In addition to the chocolate and vegan baked goods, there were these delicious cranberry custard cream danishes on the same table I nabbed my poppyseed egg loaf.  While the rational part of me walked away without any because I knew they’d get squished and ruined on the way home, the irrational part said, “I want four!!”  The recognition of good self-control is really no consolation here.  I wanted those danishes! 
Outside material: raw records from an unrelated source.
First-principles data

Formula; System; Method; Remark; Initial-state chemical shift of the O 1s binding energy from its mean in the defect-free film [eV]; Defect-induced initial-state shift in the O 1s binding energy of the same atom [eV]
amorphous InGaZnO4 (a-InGaZnO4); "O atom (bonded to 1 In, 1 Ga and 2 Zn; 2.81 Å from the defect) at an O vacancy (charge +2; the missing O was bonded to 3 In and 1 Zn; nearest metals In at 2.2 Å, Zn at 2.3 Å, In at 2.4 Å, In at 2.6 Å and Ga at 3.1 Å)"; r²SCAN; "not checked against measurements; a learned potential made the glass; without the cell's charged background, about 0.2 eV higher per unit of positive charge; with the core hole its sign may differ"; 0.39; 0.36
## GaNiTa in Cmcm
r2SCAN results
V/N: 13.8 Å3/atom

## Be2ZnN2 in R-3m
r2SCAN results
V/N: 8.9 Å3/atom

I did get myself something sweet though: honey vanilla sheep’s milk ice cream!  They had a number of  flavours that day including blueberry, strawberry, raspberry, coffee, and vanilla chocolate chip.  I got my honey vanilla on a cone (a small for $2.50) and I ate it right in the park on a park bench under a tree.  It was lovely, and really, not small at all!  The ice cream was sweet and creamy, with a noticable difference in texture from regular ice cream.  It was little less thick and dense and it was very good.  I’m really glad I got the ice cream to try, but good grief, I am still thinking about that drinking chocolate and those danishes two days after.

*****

The Riverdale Farm farmers’ market is located at 201 Winchester St. in Riverdale Park.  My way of getting here is to either walk along Carlton St. eastbound from Yonge St., or take the College St. streetcar eastbound to Parliament St. and Carlton.  From there, keep walking eastbound on Carlton until you get to Sumach St. and you’re there!  This year, the market is held every Tuesday from 3pm-7pm from May 17th to October 25th.

*source = ChocoSol website and blog

The Closest I’ll Ever Get to the Moo-Moos and Oink-Oinks – The Fabulous Riverdale Park Farmers’ Market, Part I!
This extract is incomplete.